→ **The task**
Count lines, not occurrences: report how many lines in the records hold the string "group", and nothing else.

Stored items
------
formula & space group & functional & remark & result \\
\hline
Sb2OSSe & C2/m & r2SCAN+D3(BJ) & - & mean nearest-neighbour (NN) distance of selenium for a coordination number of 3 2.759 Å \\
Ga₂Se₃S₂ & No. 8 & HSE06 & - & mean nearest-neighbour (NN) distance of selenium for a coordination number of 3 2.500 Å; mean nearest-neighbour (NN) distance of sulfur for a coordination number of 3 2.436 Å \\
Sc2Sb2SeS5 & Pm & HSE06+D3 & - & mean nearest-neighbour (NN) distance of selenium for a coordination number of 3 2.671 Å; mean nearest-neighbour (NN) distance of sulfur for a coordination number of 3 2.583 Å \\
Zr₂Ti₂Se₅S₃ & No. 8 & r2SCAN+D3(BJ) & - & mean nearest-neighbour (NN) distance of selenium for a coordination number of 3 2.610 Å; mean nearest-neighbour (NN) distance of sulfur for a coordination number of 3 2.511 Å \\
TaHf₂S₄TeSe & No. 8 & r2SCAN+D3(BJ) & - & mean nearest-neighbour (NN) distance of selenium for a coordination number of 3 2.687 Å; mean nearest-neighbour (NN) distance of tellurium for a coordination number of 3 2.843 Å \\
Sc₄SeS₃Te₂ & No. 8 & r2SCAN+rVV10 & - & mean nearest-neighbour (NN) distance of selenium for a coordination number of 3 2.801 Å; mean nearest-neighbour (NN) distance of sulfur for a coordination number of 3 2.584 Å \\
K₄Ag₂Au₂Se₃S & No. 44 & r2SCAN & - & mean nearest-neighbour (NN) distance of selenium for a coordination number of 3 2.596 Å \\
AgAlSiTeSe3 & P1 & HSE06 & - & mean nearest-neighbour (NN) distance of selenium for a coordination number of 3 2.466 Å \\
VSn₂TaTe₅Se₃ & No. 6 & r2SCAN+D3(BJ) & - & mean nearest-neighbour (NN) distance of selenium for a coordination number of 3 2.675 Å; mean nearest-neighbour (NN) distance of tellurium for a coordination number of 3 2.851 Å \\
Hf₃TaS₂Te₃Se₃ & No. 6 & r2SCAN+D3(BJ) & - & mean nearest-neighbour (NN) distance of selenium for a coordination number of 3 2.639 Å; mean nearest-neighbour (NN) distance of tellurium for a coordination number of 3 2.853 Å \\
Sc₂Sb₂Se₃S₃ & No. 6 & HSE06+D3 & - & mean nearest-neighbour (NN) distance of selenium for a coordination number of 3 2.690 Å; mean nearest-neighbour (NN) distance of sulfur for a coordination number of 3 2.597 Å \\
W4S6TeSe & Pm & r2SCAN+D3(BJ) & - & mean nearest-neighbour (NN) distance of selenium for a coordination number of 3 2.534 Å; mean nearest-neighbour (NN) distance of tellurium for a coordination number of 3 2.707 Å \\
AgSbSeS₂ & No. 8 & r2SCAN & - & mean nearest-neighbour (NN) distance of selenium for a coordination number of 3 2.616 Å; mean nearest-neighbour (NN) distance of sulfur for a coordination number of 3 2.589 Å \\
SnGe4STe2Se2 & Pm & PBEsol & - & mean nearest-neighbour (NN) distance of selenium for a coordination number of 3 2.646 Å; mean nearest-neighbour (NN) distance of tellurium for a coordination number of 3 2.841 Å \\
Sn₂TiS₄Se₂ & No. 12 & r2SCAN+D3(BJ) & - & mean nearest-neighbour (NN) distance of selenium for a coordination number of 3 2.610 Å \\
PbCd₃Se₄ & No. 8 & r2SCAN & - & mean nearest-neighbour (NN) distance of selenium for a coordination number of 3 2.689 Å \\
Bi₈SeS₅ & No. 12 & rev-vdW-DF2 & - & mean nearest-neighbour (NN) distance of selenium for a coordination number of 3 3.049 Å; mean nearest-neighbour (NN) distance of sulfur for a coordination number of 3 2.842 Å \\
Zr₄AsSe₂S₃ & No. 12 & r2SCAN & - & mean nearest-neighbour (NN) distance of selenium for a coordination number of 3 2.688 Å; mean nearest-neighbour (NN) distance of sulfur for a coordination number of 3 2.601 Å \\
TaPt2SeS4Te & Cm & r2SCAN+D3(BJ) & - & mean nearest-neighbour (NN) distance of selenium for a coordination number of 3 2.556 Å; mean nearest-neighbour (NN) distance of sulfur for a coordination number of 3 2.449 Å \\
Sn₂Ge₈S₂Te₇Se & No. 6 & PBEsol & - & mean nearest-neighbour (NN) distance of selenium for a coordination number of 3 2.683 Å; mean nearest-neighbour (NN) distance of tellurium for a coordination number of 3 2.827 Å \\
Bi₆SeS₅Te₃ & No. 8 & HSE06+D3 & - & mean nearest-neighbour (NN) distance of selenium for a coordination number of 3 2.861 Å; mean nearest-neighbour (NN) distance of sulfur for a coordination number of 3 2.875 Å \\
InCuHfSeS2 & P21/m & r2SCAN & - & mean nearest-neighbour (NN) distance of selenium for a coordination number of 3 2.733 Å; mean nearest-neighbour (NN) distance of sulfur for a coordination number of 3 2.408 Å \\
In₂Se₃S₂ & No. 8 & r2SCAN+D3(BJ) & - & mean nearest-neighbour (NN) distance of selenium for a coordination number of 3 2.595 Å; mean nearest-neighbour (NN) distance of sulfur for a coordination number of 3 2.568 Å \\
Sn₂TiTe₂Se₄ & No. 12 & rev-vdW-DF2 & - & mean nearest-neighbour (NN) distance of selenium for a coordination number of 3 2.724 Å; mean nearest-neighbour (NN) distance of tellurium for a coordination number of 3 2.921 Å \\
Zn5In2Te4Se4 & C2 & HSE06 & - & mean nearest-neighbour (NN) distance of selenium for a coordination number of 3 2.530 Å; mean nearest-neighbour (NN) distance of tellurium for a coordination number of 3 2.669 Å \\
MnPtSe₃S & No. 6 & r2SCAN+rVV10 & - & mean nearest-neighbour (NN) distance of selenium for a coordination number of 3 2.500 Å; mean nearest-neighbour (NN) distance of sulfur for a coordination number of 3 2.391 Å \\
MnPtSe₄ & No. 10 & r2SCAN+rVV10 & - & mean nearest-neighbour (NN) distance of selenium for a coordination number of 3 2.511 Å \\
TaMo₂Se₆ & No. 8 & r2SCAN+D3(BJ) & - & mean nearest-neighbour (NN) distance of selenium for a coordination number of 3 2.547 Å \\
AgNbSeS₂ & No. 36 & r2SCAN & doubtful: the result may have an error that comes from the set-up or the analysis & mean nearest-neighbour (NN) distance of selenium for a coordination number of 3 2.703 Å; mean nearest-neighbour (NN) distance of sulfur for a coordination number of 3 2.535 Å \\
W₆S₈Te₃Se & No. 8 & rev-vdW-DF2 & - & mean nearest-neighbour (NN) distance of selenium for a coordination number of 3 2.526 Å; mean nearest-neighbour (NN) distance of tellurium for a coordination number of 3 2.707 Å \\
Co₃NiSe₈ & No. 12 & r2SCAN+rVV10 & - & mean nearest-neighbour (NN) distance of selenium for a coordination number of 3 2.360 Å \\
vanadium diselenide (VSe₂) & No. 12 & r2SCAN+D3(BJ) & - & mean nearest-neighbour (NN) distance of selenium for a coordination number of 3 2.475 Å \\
------
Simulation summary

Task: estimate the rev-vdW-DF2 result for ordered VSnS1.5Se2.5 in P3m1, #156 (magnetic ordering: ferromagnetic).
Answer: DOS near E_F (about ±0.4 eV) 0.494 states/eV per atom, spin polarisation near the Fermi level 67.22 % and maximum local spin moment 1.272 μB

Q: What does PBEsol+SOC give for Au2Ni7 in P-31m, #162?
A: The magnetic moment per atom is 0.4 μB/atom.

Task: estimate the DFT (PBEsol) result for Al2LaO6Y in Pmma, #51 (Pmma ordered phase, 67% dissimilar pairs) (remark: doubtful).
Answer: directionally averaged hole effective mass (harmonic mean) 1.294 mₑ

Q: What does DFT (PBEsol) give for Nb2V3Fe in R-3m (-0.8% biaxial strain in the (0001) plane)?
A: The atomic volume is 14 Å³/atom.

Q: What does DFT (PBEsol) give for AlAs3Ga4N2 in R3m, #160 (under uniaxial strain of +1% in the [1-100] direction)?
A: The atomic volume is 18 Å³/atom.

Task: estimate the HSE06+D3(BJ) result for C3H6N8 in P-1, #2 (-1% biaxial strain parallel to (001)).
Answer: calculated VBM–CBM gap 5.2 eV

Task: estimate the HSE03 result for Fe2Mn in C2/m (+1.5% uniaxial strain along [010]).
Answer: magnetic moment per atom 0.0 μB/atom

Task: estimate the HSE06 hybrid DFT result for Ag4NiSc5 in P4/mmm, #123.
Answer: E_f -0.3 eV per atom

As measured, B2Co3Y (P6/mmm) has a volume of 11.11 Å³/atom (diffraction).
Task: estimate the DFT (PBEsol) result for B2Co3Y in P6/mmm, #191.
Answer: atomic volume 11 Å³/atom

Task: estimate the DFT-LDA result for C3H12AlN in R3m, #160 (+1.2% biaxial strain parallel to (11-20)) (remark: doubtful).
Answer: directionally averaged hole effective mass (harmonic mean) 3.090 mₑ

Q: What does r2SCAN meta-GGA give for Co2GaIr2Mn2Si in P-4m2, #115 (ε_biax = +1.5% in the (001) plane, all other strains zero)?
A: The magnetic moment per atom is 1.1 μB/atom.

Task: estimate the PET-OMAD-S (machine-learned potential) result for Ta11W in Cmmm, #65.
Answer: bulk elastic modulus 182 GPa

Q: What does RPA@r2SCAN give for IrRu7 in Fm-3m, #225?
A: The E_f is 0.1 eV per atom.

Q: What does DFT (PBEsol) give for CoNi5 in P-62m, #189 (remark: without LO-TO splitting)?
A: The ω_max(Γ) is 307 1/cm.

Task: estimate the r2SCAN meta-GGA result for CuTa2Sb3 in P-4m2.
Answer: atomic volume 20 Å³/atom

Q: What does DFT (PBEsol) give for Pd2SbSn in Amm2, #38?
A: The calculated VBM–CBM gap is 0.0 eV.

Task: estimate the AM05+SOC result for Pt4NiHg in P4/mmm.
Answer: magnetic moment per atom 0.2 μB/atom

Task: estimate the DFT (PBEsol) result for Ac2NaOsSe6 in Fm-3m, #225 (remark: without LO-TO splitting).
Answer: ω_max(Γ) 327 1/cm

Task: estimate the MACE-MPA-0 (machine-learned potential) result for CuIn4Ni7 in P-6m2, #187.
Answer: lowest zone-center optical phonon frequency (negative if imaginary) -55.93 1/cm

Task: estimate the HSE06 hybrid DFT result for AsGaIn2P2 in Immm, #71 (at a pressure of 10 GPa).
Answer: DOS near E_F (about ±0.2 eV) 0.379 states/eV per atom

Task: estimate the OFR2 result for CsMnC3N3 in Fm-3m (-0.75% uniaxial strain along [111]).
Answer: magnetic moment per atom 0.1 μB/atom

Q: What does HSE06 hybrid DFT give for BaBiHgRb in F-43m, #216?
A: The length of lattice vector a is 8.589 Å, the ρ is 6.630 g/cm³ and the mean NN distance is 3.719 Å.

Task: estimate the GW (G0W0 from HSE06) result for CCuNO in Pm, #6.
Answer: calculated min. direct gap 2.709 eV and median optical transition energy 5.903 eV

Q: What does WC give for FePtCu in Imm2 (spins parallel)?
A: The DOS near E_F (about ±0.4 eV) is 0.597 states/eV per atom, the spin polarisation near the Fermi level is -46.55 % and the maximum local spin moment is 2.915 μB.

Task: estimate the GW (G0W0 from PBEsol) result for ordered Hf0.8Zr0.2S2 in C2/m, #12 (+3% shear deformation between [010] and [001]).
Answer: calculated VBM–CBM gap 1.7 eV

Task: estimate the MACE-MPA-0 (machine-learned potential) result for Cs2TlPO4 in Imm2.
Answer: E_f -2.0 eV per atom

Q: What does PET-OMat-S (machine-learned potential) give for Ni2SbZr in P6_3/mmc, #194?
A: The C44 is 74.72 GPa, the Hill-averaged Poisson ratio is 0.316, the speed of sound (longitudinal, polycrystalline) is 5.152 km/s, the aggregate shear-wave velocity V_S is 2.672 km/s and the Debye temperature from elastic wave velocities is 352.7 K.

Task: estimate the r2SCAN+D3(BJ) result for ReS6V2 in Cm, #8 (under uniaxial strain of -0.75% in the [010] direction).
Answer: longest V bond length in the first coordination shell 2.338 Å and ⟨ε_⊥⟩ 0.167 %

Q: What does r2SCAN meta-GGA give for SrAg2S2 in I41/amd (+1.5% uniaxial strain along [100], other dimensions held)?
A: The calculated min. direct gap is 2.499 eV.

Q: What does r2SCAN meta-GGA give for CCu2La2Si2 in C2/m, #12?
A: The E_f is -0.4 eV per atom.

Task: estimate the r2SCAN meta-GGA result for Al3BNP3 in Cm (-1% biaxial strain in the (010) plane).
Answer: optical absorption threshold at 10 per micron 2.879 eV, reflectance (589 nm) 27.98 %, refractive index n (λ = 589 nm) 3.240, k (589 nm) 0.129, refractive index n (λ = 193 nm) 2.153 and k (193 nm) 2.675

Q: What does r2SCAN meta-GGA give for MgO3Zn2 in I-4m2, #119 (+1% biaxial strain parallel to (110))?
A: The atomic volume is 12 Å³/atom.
------
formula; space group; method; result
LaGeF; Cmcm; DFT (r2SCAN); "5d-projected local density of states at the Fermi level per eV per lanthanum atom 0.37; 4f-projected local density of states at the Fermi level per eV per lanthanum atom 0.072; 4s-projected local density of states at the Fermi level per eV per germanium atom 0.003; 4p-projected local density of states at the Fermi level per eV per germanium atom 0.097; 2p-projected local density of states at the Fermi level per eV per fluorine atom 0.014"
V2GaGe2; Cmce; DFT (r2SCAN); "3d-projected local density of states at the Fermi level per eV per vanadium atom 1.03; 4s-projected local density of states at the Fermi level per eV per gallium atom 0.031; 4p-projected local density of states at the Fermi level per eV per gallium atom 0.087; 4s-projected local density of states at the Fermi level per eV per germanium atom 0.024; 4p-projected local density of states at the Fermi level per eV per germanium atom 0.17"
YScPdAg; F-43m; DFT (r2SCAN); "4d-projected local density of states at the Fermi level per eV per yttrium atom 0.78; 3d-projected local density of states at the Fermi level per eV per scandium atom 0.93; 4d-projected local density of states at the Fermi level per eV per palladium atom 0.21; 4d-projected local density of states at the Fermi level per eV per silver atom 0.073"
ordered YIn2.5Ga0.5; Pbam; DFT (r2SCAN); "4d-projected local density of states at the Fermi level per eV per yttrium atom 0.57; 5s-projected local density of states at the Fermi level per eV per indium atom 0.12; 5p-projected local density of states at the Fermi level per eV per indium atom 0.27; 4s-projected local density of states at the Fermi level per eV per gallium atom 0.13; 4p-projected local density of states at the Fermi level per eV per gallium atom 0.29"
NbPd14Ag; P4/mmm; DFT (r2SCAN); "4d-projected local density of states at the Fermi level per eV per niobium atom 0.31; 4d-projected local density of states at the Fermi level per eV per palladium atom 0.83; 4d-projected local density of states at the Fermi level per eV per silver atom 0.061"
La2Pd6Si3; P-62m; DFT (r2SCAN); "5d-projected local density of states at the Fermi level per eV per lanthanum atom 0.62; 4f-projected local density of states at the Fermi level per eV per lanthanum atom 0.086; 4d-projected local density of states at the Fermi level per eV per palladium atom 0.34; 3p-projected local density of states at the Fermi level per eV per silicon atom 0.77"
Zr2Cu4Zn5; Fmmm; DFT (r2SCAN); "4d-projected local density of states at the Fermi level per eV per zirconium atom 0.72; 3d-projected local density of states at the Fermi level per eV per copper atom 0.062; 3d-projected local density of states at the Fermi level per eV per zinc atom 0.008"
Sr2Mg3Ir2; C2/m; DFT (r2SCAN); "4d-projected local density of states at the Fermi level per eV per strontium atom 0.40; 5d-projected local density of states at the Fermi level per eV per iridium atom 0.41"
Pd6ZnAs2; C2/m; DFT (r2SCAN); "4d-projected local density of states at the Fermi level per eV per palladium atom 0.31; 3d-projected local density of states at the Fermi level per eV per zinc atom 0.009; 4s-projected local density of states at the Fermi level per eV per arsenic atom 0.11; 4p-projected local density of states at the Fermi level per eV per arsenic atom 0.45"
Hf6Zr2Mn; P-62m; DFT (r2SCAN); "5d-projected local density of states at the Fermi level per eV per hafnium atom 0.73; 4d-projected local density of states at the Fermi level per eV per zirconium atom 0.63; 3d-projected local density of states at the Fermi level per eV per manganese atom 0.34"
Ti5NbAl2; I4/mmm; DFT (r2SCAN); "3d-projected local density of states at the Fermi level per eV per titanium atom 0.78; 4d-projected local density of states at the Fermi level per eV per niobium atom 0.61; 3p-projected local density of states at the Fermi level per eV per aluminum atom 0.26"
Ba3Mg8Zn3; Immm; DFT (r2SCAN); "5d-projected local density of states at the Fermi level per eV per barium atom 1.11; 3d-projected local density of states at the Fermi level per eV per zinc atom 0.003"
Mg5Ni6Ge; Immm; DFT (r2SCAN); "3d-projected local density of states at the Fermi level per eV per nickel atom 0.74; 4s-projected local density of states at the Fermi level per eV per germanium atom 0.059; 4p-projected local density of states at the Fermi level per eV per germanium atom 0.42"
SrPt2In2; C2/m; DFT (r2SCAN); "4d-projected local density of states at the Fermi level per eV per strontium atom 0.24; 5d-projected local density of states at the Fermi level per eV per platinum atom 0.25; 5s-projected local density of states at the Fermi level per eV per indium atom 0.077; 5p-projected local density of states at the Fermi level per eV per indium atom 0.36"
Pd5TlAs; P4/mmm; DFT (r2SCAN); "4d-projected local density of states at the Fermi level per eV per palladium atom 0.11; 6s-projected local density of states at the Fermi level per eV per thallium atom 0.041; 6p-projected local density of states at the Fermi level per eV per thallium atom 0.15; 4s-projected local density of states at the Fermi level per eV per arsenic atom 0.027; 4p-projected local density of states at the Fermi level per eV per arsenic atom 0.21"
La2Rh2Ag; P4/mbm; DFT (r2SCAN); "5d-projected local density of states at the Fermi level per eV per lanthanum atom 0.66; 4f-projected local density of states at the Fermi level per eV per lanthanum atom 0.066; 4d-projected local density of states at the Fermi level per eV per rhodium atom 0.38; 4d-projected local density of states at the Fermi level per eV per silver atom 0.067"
------
→ **Solution**
2